Enviros Urge Feds to Release Report on Nuclear Waste Pools
A coalition of environmental organizations that includes the North Carolina Waste Awareness and Reduction Network (NC WARN) is calling on the U.S. Nuclear Regulatory Commission to release a National Academy of Sciences report criticizing the NRC's decision to allow storage of highly radioactive spent fuel rods in densely packed, above-ground pools – such as those at Progress Energy's Shearon Harris plant 22 miles southwest of Raleigh.
The Washington Post this week broke the story about the NRC's suppression of the report. Congress requested the investigation following the 2001 airplane attacks on the World Trade Center and the Pentagon in hopes of understanding the potential consequences of a similar strike on a nuclear facility.
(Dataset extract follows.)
First-principles data

We ran HSE03 on a 2D slab of ordered Mg0.5Zn0.5Br2 and found that its calculated band gap is 4.70 eV.
Experimentally, AgBiSe2 (P-3m1) has a band gap of 0.6 eV (at an unstated temperature). When rhombohedral silver bismuth diselenide in R-3m, rhombohedral is calculated with HSE, the calculated band gap is 0.65 eV.
We ran vdW-DF2 on the (100) surface of matlockite-type SrFCl in P4/nmm (10.4 Å film) and found that its calculated band gap is 5.39 eV.
When the (110) surface of zinc-blende GaBi in F-43m (13.4 Å film) is calculated with GGA-PBEsol, the calculated band gap is 0.00 eV.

The full report is classified, but even a "stripped-down, declassified version has remained under wraps since November because the commission says it contains sensitive information," the Post reported.
The science panel never encountered such hurdles in releasing a report, NAS head E. William Colglazier told the paper. The public, governors and other leaders need to learn about NAS' findings, he warned.
The Nuclear Security Coalition, which is comprised of 47 grassroots and public interest groups across the nation, today called on the NRC to release the unclassified report as NAS prepared it.
"NRC claims the waste pools aren't vulnerable to catastrophic attacks. If that were true, then why are they holding the NAS study hostage?" asks the NSC's Deb Katz. "We urge NRC to take action and make all waste storage facilities safer, starting with the most vulnerable."
NC WARN has long sounded the alarm over the vulnerability of the waste pools at Shearon Harris. "All credible science has validated our years-long insistence to lower the density of these radioactive pools," says NC WARN Director Jim Warren.